12/04/2021

Marull J.; Pino J.; Tello E. et al. 2010. “Social Metabolism, Landscape Change and Land Use Planning. A case study in the Barcelona Metropolitan Region”. Land Use Policy. 

Abstract

The present work explores the synergies between socio-metabolic energy use and landscape patterns, starting from the hypothesis that there is a complex and changing relationship between the efficiency in both the societal use of energy, and land-use, and the ecosystem functioning of the whole land matrix of the Barcelona Metropolitan Region (BMR). It first compares changes in the social metabolism (i.e. the total energy or material throughput of the economy) and in landscape structure and function from 1850 to the present in three municipalities of the Vallès county (N of the BMR), as a first attempt to establish a link between the societal uses of land and energy together with their impact on landscape patterns.
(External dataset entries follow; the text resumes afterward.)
Calculated properties

With PET-OMAD-S (machine-learned potential), we obtain for ordered Ba$_2$NCl$_{0.2}$Br$_{0.8}$ (R$\bar{3}$m) (+0.75% uniaxial strain along [11-20]) an atomic volume of 28.2 Å^3/atom.
With MACE-MPA-0 (machine-learned potential), we obtain for LaHfNO2 (I212121) an atomic volume of 14.0 Å^3/atom.
With PET-MAD-S 1.6 (machine-learned potential), we obtain for Y2Sc4InN7 (R3m) an atomic volume of 12.4 Å^3/atom.
Calculations on W$_3$Zr$_2$N$_5$ (R$\bar{3}$m) (at 20 GPa) with r²SCAN yield an atomic volume of 10.2 Å^3/atom.
With MS2, we obtain for β′-ZnAg an atomic volume of 15.2 Å^3/atom. In the lab, it shows a volume of 15.72 Å³/atom (diffraction).
With PBE, we obtain for Al$_2$CuRuNi$_2$ (P$\bar{4}$m2) (at 20 GPa) an atomic volume of 13.6 Å^3/atom.
With PET-OMAD-S (machine-learned potential), we obtain for Hg$_3$Pd$_7$Ba$_2$O$_{14}$ (C2/m) an atomic volume of 13.8 Å^3/atom. In experiments on it, the volume is 13.79 Å³/atom (diffraction).
Calculations on Al$_4$SnZnO$_8$ (C2/m) with PBEsol yield an atomic volume of 10.6 Å^3/atom.
Calculations on AgP$_2$SbSe$_6$ (C2) with PBE+D3(BJ) yield an atomic volume of 25.0 Å^3/atom.
With PET-MAD-S 1.6 (machine-learned potential), we obtain for zircon (ZrSiO$_4$) an atomic volume of 10.9 Å^3/atom. In experiments on it, the volume is 10.90 Å³/atom (diffraction).
Calculations on Sn$_3$Pt$_2$ (P6$_3$/mmc) with PET-OMat-S (machine-learned potential) yield an atomic volume of 22.4 Å^3/atom. Measurements on it find a volume of 21.08 Å³/atom (diffraction).
Calculations on AuCs (Pm$\bar{3}$m) with LDA yield an atomic volume of 32.8 Å^3/atom. Experiment gives it a volume of 38.71 Å³/atom (diffraction).
Calculations on ordered In$_{0.875}$Al$_{0.125}$N (P$\bar{4}$2m) with PBE+D3(BJ) yield an atomic volume of 15.2 Å^3/atom.
Calculations on ordered Sn$_{0.375}$Ge$_{0.625}$ (P3m1) (+1% uniaxial strain along [1-100]) with PET-OMat-S+D3(BJ) (machine-learned potential) yield an atomic volume of 27.8 Å^3/atom.
Calculations on SnSrHfTiO6 (F-43m) with MACE-MPA-0 (machine-learned potential) yield an atomic volume of 13.2 Å^3/atom.
Calculations on ordered Ba$_{0.25}$Sr$_{0.75}$F$_2$ (C2/m) with PBEsol yield an atomic volume of 16.8 Å^3/atom.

Secondly, the study explores the role of natural versus rural landscapes on the maintaining of basic functional properties such as connectivity in the whole BMR. We base our analyses on parametric methodologies that describe both structural and functional properties of landscapes, aimed at assessing the landscape efficiency of both energy-use and land-use planning. The first comparison reveals that the simultaneous loss of energy efficiency and land-use efficiency from the mid-19th century to present can be tracked by changes in the functional landscape structure. The second study shows the importance of the traditional rural landscapes in maintaining the ecological quality of non-built-up land. In consequence, the organized complexity of the land system necessary to host biodiversity and basic ecological processes cannot be guaranteed if the agro-forestry mosaic is not taken into account, together with the network of protected areas.